Adam Mossoff is professor of law at George Mason University’s Antonin Scalia Law School. He is a founder of the Center for the Protection of Intellectual Property, and is now a director of academic programs and a senior scholar. He teaches a wide range of courses at the law school, including property, patent law, trade secrets, trademark law, remedies, and internet law. He has published extensively on the theory and history of how patents and other intellectual property rights are fundamental property rights that should be secured to their owners and legally protected as commercial assets in the marketplace.
He is a member of the Public Policy Committee of the Licensing Executives Society, an appointed member of the Amicus Committee of the American Intellectual Property Law Association, and a member of the Academic Advisory Committee of the Copyright Alliance. He has served as past chair and vice-chair of the Intellectual Property Committee of the IEEE-USA.
Mossoff graduated with honors from the University of Chicago Law School, where he was a research assistant to Richard A. Epstein and received a Bradley Governance Fellowship. Following law school, he was a John M. Olin Fellow in Law and Visiting Lecturer at Northwestern University School of Law, and he clerked for the Hon.
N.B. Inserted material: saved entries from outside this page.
{"compound": "wurtzite AlN with Ca on 33.3% of the cation sites and Ta on 16.7% of the cation sites", "system": "stress-free, one quasi-random Al24Ca16Ta8N48 cell", "method": "HSE06", "remark": "not checked against measurements", "lattice constant a [Å]": 3.427, "lattice constant c [Å]": 5.128}
{"compound": "NH₂/NH-terminated β-Si₃N₄(0001) with 6.0 NH₂ nm⁻² and 6.0 NH nm⁻²", "system": "intact adsorbed TiI4, coverage 0.67 per nm²", "method": "r2SCAN on r2SCAN+rVV10 geometries", "remark": "a bond of the surface opens", "shift of the vacuum level by the adsorbate (relative to the adsorbate-free surface) [eV]": 2.17}
{"compound": "N(Ga)2(Al) dangling-bond defect near the interfaces of Si₃N₄ with the polar faces of Al₀.₂₅Ga₀.₇₅N", "system": "1.0 Å into the Al0.25Ga0.75N from interface 2, the N face, (000-1), of Al0.25Ga0.75N against Si3N4, total charge 0, reaction: N• + H2 → N-H + H", "method": "r2SCAN+rVV10", "remark": "one path at one site in one model; the bonds that change differ from those named; the released atom ends up bonded, not free; an end point may not be fully relaxed; more than one step, with one saddle converged; the path dips below its end; not checked against measurements", "reverse barrier [eV]": 0.59}
{"compound": "a free-standing (111) film of 5 cation layers cut from polar orthorhombic (Pca21) ZrO2", "system": "polar axis c, with 1 HF taken up on each face per 46 Å² cell", "method": "r2SCAN+rVV10", "remark": "not checked against measurements; it may have no barrier to the lower form; only metastable", "spacing between cation layers 1 and 2 (counted from the polarization's positive face) [Å]": 2.931, "spacing between cation layers 2 and 3 (counted from the polarization's positive face) [Å]": 2.994, "spacing between cation layers 3 and 4 (counted from the polarization's positive face) [Å]": 2.993, "spacing between cation layers 4 and 5 (counted from the polarization's positive face) [Å]": 2.975}
{"compound": "the reaction Mo(CH2CHCHCH2)3(g) + 12 H2O2(g) → Mo(s) + 12 CO2(g) + 21 H2(g)", "method": "ωB97M-V with measured sublimation enthalpies", "remark": "this method missed its lab check", "reaction enthalpy at 298 K [eV]": -35.26}
{"compound": "gas-phase reaction WCl → W + Cl", "method": "CCSD(T)//PBE0-D3(BJ)", "remark": "a ground state's spin is unsure", "bond dissociation enthalpy at 298 K [kJ/mol]": 398.6}
{"compound": "gaseous AuCl(PH3)", "system": "name: chloro(phosphine)gold", "method": "ωB97X-D3(BJ)", "Au-Cl distance [Å]": 2.264, "Au-P distance [Å]": 2.221, "Cl-Au-P angle [degrees]": 180}
{"compound": "rutile TiO₂ supercell (8 formula units) with 1 Al and 1 Ta substituting for Ti atoms", "system": "lowest arrangement found, (101) film clamped to the lattice of MoO2, space group P1, the ideal rutile cell's axes, single domain at 0 K and fixed strain", "method": "LDA", "remark": "the same calculation in r2SCAN+rVV10 missed its lab check; for one orientation of the dopants; undoped rutile TiO2 comes out much too soft", "permittivity between fields of ±1 MV/cm (normal to the film)": 92.6, "polarization induced by 1 MV/cm (normal to the film, in the stiffer sense) [μC/cm²]": 7.88, "energy density stored at 1 MV/cm (normal to the film, in the stiffer sense) [J/cm³]": 3.84}
{"compound": "Cu_6/TiC(100) (clean surface)", "system": "lowest form found, unreacted with the surface", "method": "PBEsol", "remark": "the same calculation in r2SCAN+rVV10 missed its lab check", "binding energy per atom against isolated adatoms (positive if bound) [eV]": 0.82, "energy to detach one atom as an isolated adatom [eV]": 1.22, "energy per atom relative to the bulk metal [eV]": 0.63, "binding energy per atom against free atoms (positive if bound) [eV]": 3.45, "energy to split into adsorbed clusters of 4 and 2 atoms [eV]": 1.19, "energy to split into adsorbed clusters of 3 and 3 atoms [eV]": 1.26}
{"compound": "Zr3O", "space_group": "R-3c", "system": "r2SCAN structure", "method": "LAK + Boltzmann transport with a constant mean free path", "remark": "the same calculation in r2SCAN missed its lab check; a component's sign depends on the scattering that is assumed; so anisotropic that a polycrystal's value can lie far from the mean", "ordinary weak-field Hall coefficient at 295 K (negative if electron-like) (field along a) [×10⁻¹⁰ m³/C]": -6.54, "ordinary weak-field Hall coefficient at 295 K (negative if electron-like) (field along c) [×10⁻¹⁰ m³/C]": -7.28, "ordinary weak-field Hall coefficient at 295 K (negative if electron-like) (averaged over directions) [×10⁻¹⁰ m³/C]": -6.79}
{"compound": "gas-phase reaction Al(dmap)Cl2 → AlHCl2 + CH3N(CH3)CH2C(CH3)O", "system": "dmap: 1-dimethylamino-2-propoxide", "method": "ωB97M-V//PBE0-D3(BJ) in PySCF", "remark": "not checked against measurements", "reaction enthalpy at 298 K [kJ/mol]": 318.2}
{"compound": "the gas-phase reaction SnMe3(OMe) → SnMe2(OMe) + Me", "method": "a collision-limit estimate on PBE0-D3(BJ)", "remark": "not checked against measurements", "log10 of an upper bound on the high-pressure rate constant in s⁻¹ (200 °C)": -12.2, "log10 of an upper bound on the high-pressure rate constant in s⁻¹ (300 °C)": -6.8, "log10 of an upper bound on the high-pressure rate constant in s⁻¹ (400 °C)": -3.1}
{"compound": "second transition state in the aqueous cleavage of the Ge-H bond of GeH2(SiH3)-H (a cluster model of SiGe) by OH⁻", "system": "3 further explicit waters, etchant at 1 mol/L, direct path with no adduct; at this point: H transfer", "method": "B3LYP-D4/C-PCM", "Ge-H distance (bond to the leaving group) [Å]": 3.344, "magnitude of the imaginary frequency [cm-1]": 1281}
{"compound": "gas-phase reaction CH3CHCHC(CH3)O → CH3CHCHCO + CH3", "method": "CCSD(T)//PBE0-D3(BJ)", "reaction enthalpy at 298 K [kJ/mol]": 358.4}
{"compound": "Si dangling bond (backed by three N) near the interface of SiO2 on Si3N4 (model 2)", "system": "2.3 Å into the amorphous Si3N4 from interface 1", "method": "r2SCAN", "remark": "one site in one model; the same calculation in HSE06 missed its lab check", "effective correlation energy U (charge 0) [eV]": 1.45}
{"compound": "low-density a-InGaZnO₄ (ρ = 5.53 g/cm³)", "system": "O atom (of a hydroxyl; neighbours In at 2.10 Å (which has 5 O), In at 2.10 Å (6 O); H at 0.990 Å; 0.99 Å from the defect) at interstitial H (charge +1; as a hydroxyl; nearest metals Ga at 2.5 Å, In at 2.7 Å, In at 2.7 Å, In at 2.8 Å and Zn at 3.1 Å)", "method": "HSE06 on r2SCAN geometries", "remark": "such values missed their lab check; a learned potential made the glass; the sign means little, as η is near 1", "quadrupole coupling C_Q of ¹⁷O [MHz]": 6.29, "field-gradient asymmetry η": 0.80}
{"compound": "the gas-phase dissociative ionization e⁻ + InMeF(dmp) → InMe(dmp)⁺ + F + 2 e⁻", "system": "dmp: 3-dimethylaminopropyl", "method": "B2GP-PLYP-D3(BJ)//ωB97X-D3(BJ)", "remark": "not checked against measurements", "thermochemical threshold energy at 0 K [eV]": 10.29}
{"compound": "gaseous bis(trimethylsilyl)tellurium (Te(SiMe3)2)", "system": "Te atom (bonded to 2 Si), isolated molecule", "method": "r2SCAN on r2SCAN+rVV10 geometries", "Bader charge of Te (ground state) [e]": -0.92, "Bader charge of Te (with the core hole, counting its charge) [e]": -0.55}
{"compound": "pristine NiAl(110)", "system": "As atom (in AsH; bonded to H, and to 2 Ni and 2 Al of the surface) of reacted AsH3 (split into AsH (on Al and Ni) and 2 × H (on Ni)), coverage 1.08 per nm²", "method": "r2SCAN ΔSCF on r2SCAN+rVV10 geometries", "remark": "its lab check passed, but had no case like this; its calibration, in a metal, may not carry over; other products may be lower", "core-level As 3d5/2 binding energy (from the Fermi level, calibrated to one measured line) [eV]": 40.95}
{"compound": "gaseous EtSH⁺", "system": "doublet, cation of: ethanethiol", "method": "ωB97X-D3(BJ)", "shortest C-H bond length [Å]": 1.091, "longest C-H bond length [Å]": 1.101, "C-C distance [Å]": 1.521, "C-S bond length [Å]": 1.780, "S-H bond length [Å]": 1.353}
{"compound": "amorphous In-Ga-Zn oxide (In:Ga:Zn = 3:1:2)", "system": "Zn atom (bonded to 4 O; 3.89 Å from the defect) at an O vacancy holding one H (charge +1; as H on metal; the missing O was bonded to 1 In, 1 Ga and 2 Zn; nearest metals Ga at 1.7 Å, In at 2.2 Å, Zn at 2.9 Å, Zn at 3.0 Å and Zn at 3.0 Å)", "method": "r2SCAN", "remark": "not checked against measurements; a learned potential made the glass; includes a lasting rearrangement of the glass; without the cell's charged background, about 0.2 eV higher per unit of positive charge; with the core hole its sign may differ", "initial-state Zn 1s binding-energy shift (relative to its element's mean in the defect-free film) [eV]": -0.10, "initial-state Zn 1s binding-energy shift (relative to the same atom without the defect) [eV]": -0.47}
{"compound": "gaseous Ti(OtBu)⁺", "system": "rearranged, cation of: (tert-butoxo)titanium", "method": "ωB97M-V//ωB97X-D3(BJ)", "ground-state spin multiplicity": 3}
{"compound": "CH₃CHCHC/ScSi(010) (Sc/Si-terminated, axis convention c < a < b)", "method": "RPBE//rev-vdW-DF2", "remark": "the same calculation in rev-vdW-DF2 missed its lab check; the program warned about an electronic state", "formation energy (against CH4(g) and H2(g)) [eV]": 4.93}
{"compound": "decomposition step of surface-bound cyclic CH₂CH₂CH₂CH₂CH₂CH₂CH₂CH to cyclic CH₂CH₂CH₂CH₂CH₂CH₂CHCH plus adsorbed H on Al/Ir-terminated IrAl(110)", "method": "RPBE//rev-vdW-DF2", "remark": "not checked against measurements", "reaction energy (each species adsorbed separately) [eV]": -0.76}
{"compound": "N3≡Ga• dangling bond near the Al₂SiO₅/GaN(0001) interface", "system": "0.9 Å into the GaN from interface 1, the Ga face, (0001), of GaN against Al2SiO5, total charge 0, reaction: Ga• + H2 → Ga-H + H", "method": "r2SCAN+rVV10", "remark": "one path at one site in one model; the released atom ends up bonded, not free; not checked against measurements", "forward barrier [eV]": 0.60}
{"compound": "orthorhombic Hf₀.₅Zr₀.₅O₂ capacitor with W(001) electrodes", "system": "model's only W atom bonded to seven W and one O in the electrode in a stack", "method": "PBEsol on r2SCAN geometries", "remark": "atoms' shifts narrowly missed their lab check; one small model of the interface", "initial-state W 4f binding-energy shift (relative to the mean line inside the electrode) [eV]": -0.07}
{"compound": "transfer of N(CH₃)₂ from adsorbed Al(N(CH₃)₂)F to the Al-terminated Al₃Ti(110) surface leaving adsorbed AlF", "method": "harmonic transition-state theory on RPBE//rev-vdW-DF2", "log10 of the forward rate constant in s⁻¹ (200 °C)": 4.0, "log10 of the forward rate constant in s⁻¹ (300 °C)": 5.6, "log10 of the forward rate constant in s⁻¹ (400 °C)": 6.8, "log10 of the backward rate constant in s⁻¹ (300 °C, per site at unit coverages)": 8.7}
{"compound": "gas-phase reaction Al(N(CH3)2)2(Me-amd) → Al(CH3NC(CH2)NCH3)(N(CH3)2) + HN(CH3)2", "system": "Me-amd: N,N'-dimethylacetamidinate", "method": "transition-state theory on ωB97M(2)//PBE0-D3(BJ) with Lindemann falloff", "remark": "the same calculation in ωB97M-V missed its lab check on main-group rates; the saddle lies below the separated products", "log10 of the rate constant in s⁻¹ (300 °C, in 100 Pa of N2)": -4.6}
{"compound": "H interstitial in an amorphous Ga-Zn mixed oxide (Ga:Zn = 5:1 by moles of metal)", "method": "DD-PBE0", "remark": "a learned potential made the glass; not checked against measurements", "standard deviation over samples of the transition level (+1/-1, between each charge's most stable site, counting only the hydride at -1) [eV]": 0.16, "standard deviation over samples of the transition level (+1/-1, between each charge's most stable site) [eV]": 0.15}
{"compound": "gas-phase reaction SbCl2(OH) → SbCl2 + OH", "method": "CCSD(T)//PBE0-D3(BJ)", "remark": "not checked against measurements", "bond dissociation enthalpy at 298 K [kJ/mol]": 352.9}
{"compound": "MoO(HCl)(NH₂) bound to the (001) face of β-Mo₂N terminated by both molybdenum and nitrogen", "method": "optB88-vdW//rev-vdW-DF2", "remark": "the same calculation in rev-vdW-DF2 missed its lab check; some starts fell apart, so it may be short-lived", "formation energy (against Mo(s), HCl(g), NH3(g), H2O(g) and H2(g)) [eV]": -1.68}
{"compound": "second transition state in the aqueous cleavage of the Ge-Ge bond of Ge(GeH3)(OH)2-GeH3 (a cluster model of germanium) by water (helped by F⁻)", "system": "3 further explicit waters, etchant at 1 mol/L, direct path with no adduct; at this point: H transfer", "method": "B3LYP-D4/C-PCM", "Ge-Ge distance (bond to the leaving group) [Å]": 4.215, "magnitude of the imaginary frequency [cm-1]": 121}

Jacques L. Wiener, Jr. of the Fifth U.S. Circuit Court of Appeals. Before coming to Scalia Law, he taught at Michigan State University College of Law, the University of San Diego School of Law, and Washington & Lee University School of Law.
He holds an MA in philosophy, specializing in legal and political philosophy, from Columbia University and a BA with High Distinction and High Honors in philosophy from the University of Michigan.